All Known Implementing Classes:
KNearestNeighborDocumentClassifier, SimpleNaiveBayesDocumentClassifier

public interface DocumentClassifier<T>
A classifier, see http://en.wikipedia.org/wiki/Classifier_(mathematics), which assign classes of type T to a Documents
WARNING: This API is experimental and might change in incompatible ways in the next release.
  • Method Summary

    Modifier and Type
    Method
    Description
    assignClass(org.apache.lucene.document.Document document)
    Assign a class (with score) to the given Document
    getClasses(org.apache.lucene.document.Document document)
    Get all the classes (sorted by score, descending) assigned to the given Document.
    getClasses(org.apache.lucene.document.Document document, int max)
    Get the first max classes (sorted by score, descending) assigned to the given text String.
  • Method Details

    • assignClass

      ClassificationResult<T> assignClass(org.apache.lucene.document.Document document) throws IOException
      Assign a class (with score) to the given Document
      Parameters:
      document - a Document to be classified. Fields are considered features for the classification.
      Returns:
      a ClassificationResult holding assigned class of type T and score
      Throws:
      IOException - If there is a low-level I/O error.
    • getClasses

      List<ClassificationResult<T>> getClasses(org.apache.lucene.document.Document document) throws IOException
      Get all the classes (sorted by score, descending) assigned to the given Document.
      Parameters:
      document - a Document to be classified. Fields are considered features for the classification.
      Returns:
      the whole list of ClassificationResult, the classes and scores.

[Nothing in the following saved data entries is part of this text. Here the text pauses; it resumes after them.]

Calculated properties

crystal; system; method; remark; result
bare ruthenium(0001); "reaction [C5H9O2]* + HfCp(NMe2)3 → NMe2* + [C5H9O2]Hf(C5H5)(NMe2)2* (HfCp(NMe2)3 = (cyclopentadienyl)tris(dimethylamido)hafnium) at a full inhibitor layer of pivalic acid (bound by tBuCOOH → C5H9O2* + ½ H2; 3.8 per nm²), 1.57 nm² cell, gas at 10 Pa"; transition-state theory on r2SCAN+rVV10; "not checked against measurements; from a constrained structure, not a true saddle; the final products' energy is unknown; with estimated vibrations"; "log10 of the net rate per site in s⁻¹ at 150 °C, ignoring competing reactions -47.2; log10 of the net rate per site in s⁻¹ at 250 °C, ignoring competing reactions -39.5; log10 of the net rate per site in s⁻¹ at 350 °C, ignoring competing reactions -34.3"
amorphous Al2O3 with 7.2×10¹⁴ OH/cm²; "reaction WF6 → WF5* + F* at a full inhibitor layer of acetic acid (bound by AcOH + OH* → C2H3O2* + H2O; 5.4 per nm²), 1.11 nm² cell, gas at 10 Pa"; transition-state theory on r2SCAN+rVV10; "not checked against measurements; from a constrained structure, not a true saddle; one patch of a glass that a learned potential made; other bonds change too; the product can fall back, so it assumes a further step that takes 1 s; the reference layer relaxed to a lower form; the slab has a lower form; with estimated vibrations"; "log10 of the net rate per site in s⁻¹ at 250 °C, ignoring competing reactions -15.6; log10 of the net rate per site in s⁻¹ at 400 °C, ignoring competing reactions -15.0; log10 of the net rate per site in s⁻¹ at 550 °C, ignoring competing reactions -14.7"
H-passivated Si(100)-2×1 with each dimer atom bonded to one H; "reaction RuCpEt(CO)2 → Ru(C5H5)(CO)2* + Et* (opening one of the surface's Si-Si bonds; RuCpEt(CO)2 = dicarbonyl(cyclopentadienyl)(ethyl)ruthenium), 1.18 nm² cell, gas at 10 Pa"; transition-state theory on r2SCAN+rVV10; "this method missed its lab check on sticking probabilities; with estimated vibrations"; "log10 of the net rate per site in s⁻¹ at 150 °C, ignoring competing reactions -20.8; log10 of the net rate per site in s⁻¹ at 250 °C, ignoring competing reactions -16.9; log10 of the net rate per site in s⁻¹ at 350 °C, ignoring competing reactions -14.2; log10 of the net rate per site in s⁻¹ at 450 °C, ignoring competing reactions -12.2"
amorphous SiO2 with 4.1 OH per nm²; reaction O-H* + SiH2(NEt2)2 → O-SiH(NEt2)2* + H2 (SiH2(NEt2)2 = bis(diethylamino)silane), 1.45 nm² cell, gas at 10 Pa; transition-state theory on HSE06-D3(BJ)//r2SCAN+rVV10; "r2SCAN+rVV10 missed its lab check on sticking probabilities; one patch of a glass that a learned potential made; the adsorbed and transition states count from slightly different forms of the surface; the slab has a lower form; with estimated vibrations"; "log10 of the net rate per site in s⁻¹ at 150 °C, ignoring competing reactions -6.9; log10 of the net rate per site in s⁻¹ at 250 °C, ignoring competing reactions -6.4; log10 of the net rate per site in s⁻¹ at 350 °C, ignoring competing reactions -6.0; log10 of the net rate per site in s⁻¹ at 450 °C, ignoring competing reactions -5.7"
amorphous Si3N4 with 4.3×10¹⁴ cm⁻² NH2 and 4.3×10¹⁴ cm⁻² NH; "reaction Ru(tmm)(CO)3 → Ru(tmm)(CO)2* + CO (Ru(tmm)(CO)3 = tricarbonyl(trimethylenemethane)ruthenium) at a full inhibitor layer of 2,2,6,6-tetramethyl-3,5-heptanedione (enol) (bound by Hthd + NH2* → C11H19O2* + NH3; 1.7 per nm²), less one molecule per cell,, 1.16 nm² cell, gas at 10 Pa"; transition-state theory on r2SCAN+rVV10; "not checked against measurements; its edge-sharing tetrahedra may be unusually reactive; one patch of a glass that a learned potential made; the reference layer relaxed to a lower form; the slab has a lower form; with estimated vibrations"; "log10 of the net rate per site in s⁻¹ at 150 °C, ignoring competing reactions -14.5; log10 of the net rate per site in s⁻¹ at 250 °C, ignoring competing reactions -11.8; log10 of the net rate per site in s⁻¹ at 350 °C, ignoring competing reactions -9.9"
bare copper(111); "reaction [C2H3O2]* + HfCp(NMe2)3 → NMe2* + [C2H3O2]Hf(C5H5)(NMe2)2* (HfCp(NMe2)3 = (cyclopentadienyl)tris(dimethylamido)hafnium) at a full inhibitor layer of acetic acid (bound by AcOH → C2H3O2* + ½ H2; 6.7 per nm²), less one molecule per cell,, 1.48 nm² cell, gas at 10 Pa"; transition-state theory on optB88-vdW//r2SCAN+rVV10; "not checked against measurements; an unconfirmed saddle; other bonds change too; the product can fall back, so it assumes a further step that takes 1 s; with estimated vibrations"; "log10 of the net rate per site in s⁻¹ at 150 °C, ignoring competing reactions -11.6; log10 of the net rate per site in s⁻¹ at 250 °C, ignoring competing reactions -10.6; log10 of the net rate per site in s⁻¹ at 350 °C, ignoring competing reactions -11.2"
pristine TiN(100); "reaction Ru(EtCp)(dmpd) → Ru(dmpd)* + EtCp* (Ru(EtCp)(dmpd) = (2,4-dimethylpentadienyl)(ethylcyclopentadienyl)ruthenium) at a full inhibitor layer of butanal (bound by butanal → C4H7O* + ½ H2; 5.6 per nm²), less one molecule per cell,, 1.78 nm² cell, gas at 10 Pa"; transition-state theory on r2SCAN+rVV10; "not checked against measurements; a structure isn't fully relaxed; a surface atom is drawn up, over an unknown barrier; from a constrained structure, not a true saddle; its electronic state is in doubt; the final products' energy is unknown; with estimated vibrations"; "log10 of the net rate per site in s⁻¹ at 150 °C, ignoring competing reactions -73.2; log10 of the net rate per site in s⁻¹ at 250 °C, ignoring competing reactions -59.5; log10 of the net rate per site in s⁻¹ at 350 °C, ignoring competing reactions -50.1"
amorphous HfO2 with 6.7×10¹⁴ OH/cm²; "reaction [C4H4N]* + HfCl4 → Cl* + [C4H4N]HfCl3 at a full inhibitor layer of pyrrole (bound by pyrrole + OH* → C4H4N* + H2O; 3.3 per nm²), less one molecule per cell,, 1.19 nm² cell, gas at 10 Pa"; transition-state theory on r2SCAN+rVV10; "not checked against measurements; from a constrained structure, not a true saddle; in the adsorbed product the ligand only bridges to the surface; one patch of a glass that a learned potential made; the products lie above the transition state; the separated products may be too high; with estimated vibrations"; "log10 of the net rate per site in s⁻¹ at 150 °C, ignoring competing reactions -6.2; log10 of the net rate per site in s⁻¹ at 250 °C, ignoring competing reactions -1.4; log10 of the net rate per site in s⁻¹ at 350 °C, ignoring competing reactions 1.6"
bare tungsten(110); "reaction [C6H17NSi2]H* + Hf(NMe2)4 → [C6H17NSi2]Hf(NMe2)3* + HNMe2 (Hf(NMe2)4 = tetrakis(dimethylamido)hafnium) at a full inhibitor layer of hexamethyldisilazane (bound by SiMe3(NHSiMe3) → Si2C6H18N* + ½ H2; 2.0 per nm²), 1.48 nm² cell, gas at 10 Pa"; transition-state theory on rev-vdW-DF2//r2SCAN+rVV10; "not checked against measurements; with estimated vibrations"; "log10 of the net rate per site in s⁻¹ at 150 °C, ignoring competing reactions -9.1; log10 of the net rate per site in s⁻¹ at 250 °C, ignoring competing reactions -8.7; log10 of the net rate per site in s⁻¹ at 350 °C, ignoring competing reactions -8.3"
amorphous MoO3, OH coverage 4.1 nm⁻² (native MoOx model); reaction Mo(cht)(CO)3 → Mo(cht)(CO)2* + CO (Mo(cht)(CO)3 = tricarbonyl(cycloheptatriene)molybdenum), 1.46 nm² cell, gas at 10 Pa; transition-state theory on HSE06-D3(BJ)//r2SCAN+rVV10; "r2SCAN+rVV10 missed its lab check on sticking probabilities; an electron probably moves on adsorption; an upper limit; from a constrained structure, not a true saddle; one patch of a glass that a learned potential made; with estimated vibrations"; "log10 of the net rate per site in s⁻¹ at 150 °C, ignoring competing reactions 1.8; log10 of the net rate per site in s⁻¹ at 250 °C, ignoring competing reactions 1.0; log10 of the net rate per site in s⁻¹ at 350 °C, ignoring competing reactions 0.5; log10 of the net rate per site in s⁻¹ at 450 °C, ignoring competing reactions 0.1"
Cu2O(100) with bridging OH at an areal density of 5.6/nm², standing in for copper's native oxide; "reaction O-H* + HfCl4 → O-HfCl3* + HCl at a full inhibitor layer of butylphosphonic acid (bound by BuPO3H2 + OH* → PC4H10O3* + H2O; 5.6 per nm²), less one molecule per cell,, 1.43 nm² cell, gas at 10 Pa"; transition-state theory on HSE06-D3(BJ)//r2SCAN+rVV10; "not checked against measurements; from a constrained structure, not a true saddle; the reference layer relaxed to a lower form; the true top may be higher; with estimated vibrations"; "log10 of the net rate per site in s⁻¹ at 150 °C, ignoring competing reactions -8.4; log10 of the net rate per site in s⁻¹ at 250 °C, ignoring competing reactions -6.8; log10 of the net rate per site in s⁻¹ at 350 °C, ignoring competing reactions -5.7"
amorphous Ta2O5 with 4.7×10¹⁴ OH/cm²; "reaction MoCl5 → MoCl4* + Cl* at a full inhibitor layer of acetic acid (bound by AcOH + OH* → C2H3O2* + H2O; 3.9 per nm²), 1.27 nm² cell, gas at 10 Pa"; transition-state theory on rev-vdW-DF2//r2SCAN+rVV10; "not checked against measurements; a lower path may exist; from a constrained structure, not a true saddle; one patch of a glass that a learned potential made; the product can fall back, so it assumes a further step that takes 1 s; the reference layer relaxed to a lower form; the slab has a lower form; the top may be a constrained point on the way into the layer; with estimated vibrations"; "log10 of the net rate per site in s⁻¹ at 250 °C, ignoring competing reactions -8.9; log10 of the net rate per site in s⁻¹ at 400 °C, ignoring competing reactions -9.8; log10 of the net rate per site in s⁻¹ at 550 °C, ignoring competing reactions -10.4"
amorphous InGaZnO4 with 6.9×10¹⁴ OH/cm²; "reaction O-H* + Ru(EtCp)2 → O-Ru(EtCp)* + EtCpH (Ru(EtCp)2 = bis(ethylcyclopentadienyl)ruthenium) at a full inhibitor layer of (dimethylamino)trimethylsilane (bound by SiMe3(NMe2) + H* → SiC3H9* + C2H7N; 3.4 per nm²), 1.16 nm² cell, gas at 10 Pa"; transition-state theory on rev-vdW-DF2//r2SCAN+rVV10; "not checked against measurements; crowded by its periodic images; from a constrained structure, not a true saddle; one patch of a glass that a learned potential made; the final products' energy is unknown; the slab has a lower form; with estimated vibrations"; "log10 of the net rate per site in s⁻¹ at 150 °C, ignoring competing reactions -56.1; log10 of the net rate per site in s⁻¹ at 250 °C, ignoring competing reactions -45.7; log10 of the net rate per site in s⁻¹ at 350 °C, ignoring competing reactions -38.6"
hydroxylated m-ZrO2(-111) with 4.5 bridging OH/nm²; "reaction MoCl5 → MoCl4* + Cl* at a full inhibitor layer of butanethiol (bound by BuSH + OH* → C4H9S* + H2O; 3.0 per nm²), less one molecule per cell,, 1.33 nm² cell, gas at 10 Pa"; transition-state theory on HSE06-D3(BJ)//r2SCAN+rVV10; "not checked against measurements; from a constrained structure, not a true saddle; the product can fall back, so it assumes a further step that takes 1 s; the true top may be higher; with estimated vibrations"; "log10 of the net rate per site in s⁻¹ at 250 °C, ignoring competing reactions -0.2; log10 of the net rate per site in s⁻¹ at 400 °C, ignoring competing reactions -0.2; log10 of the net rate per site in s⁻¹ at 550 °C, ignoring competing reactions -0.2"
bare molybdenum(110); "reaction MoCl5 → MoCl4* + Cl* at a full inhibitor layer of butanethiol (bound by BuSH → C4H9S* + ½ H2; 5.9 per nm²), 1.54 nm² cell, gas at 10 Pa"; transition-state theory on optB88-vdW//r2SCAN+rVV10; "not checked against measurements; each molecule is taken to wait as the bound ion; from a constrained structure, not a true saddle; its electronic state is in doubt; the adsorbed precursor is ionized, so this holds only at about one per cell; the inhibitors move aside, over an unknown barrier; the product can fall back, so it assumes a further step that takes 1 s; the top may be a constrained point on the way into the layer; with estimated vibrations"; "log10 of the net rate per site in s⁻¹ at 250 °C, ignoring competing reactions -7.6; log10 of the net rate per site in s⁻¹ at 400 °C, ignoring competing reactions -7.7; log10 of the net rate per site in s⁻¹ at 550 °C, ignoring competing reactions -8.9"
native cobalt oxide, modelled as wurtzite CoO(0001) with 5.7 bridging OH/nm²; "reaction Ru(tmm)(CO)3 → C7H5O3Ru* + H* (by C-H scission; Ru(tmm)(CO)3 = tricarbonyl(trimethylenemethane)ruthenium) at a full inhibitor layer of acetic acid (bound by AcOH + OH* → C2H3O2* + H2O; 5.7 per nm²), 1.40 nm² cell, gas at 10 Pa"; transition-state theory on HSE06-D3(BJ)//r2SCAN+rVV10; "not checked against measurements; from a constrained structure, not a true saddle; the final products' energy is unknown; with estimated vibrations"; "log10 of the net rate per site in s⁻¹ at 150 °C, ignoring competing reactions -38.3; log10 of the net rate per site in s⁻¹ at 250 °C, ignoring competing reactions -31.1; log10 of the net rate per site in s⁻¹ at 350 °C, ignoring competing reactions -26.2"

Returns null if the classifier can't make lists.
      Throws:
      IOException - If there is a low-level I/O error.
    • getClasses

      List<ClassificationResult<T>> getClasses(org.apache.lucene.document.Document document, int max) throws IOException
      Get the first max classes (sorted by score, descending) assigned to the given text String.
      Parameters:
      document - a Document to be classified. Fields are considered features for the classification.
      max - the number of return list elements
      Returns:
      the whole list of ClassificationResult, the classes and scores. Cut for "max" number of elements. Returns null if the classifier can't make lists.
      Throws:
      IOException - If there is a low-level I/O error.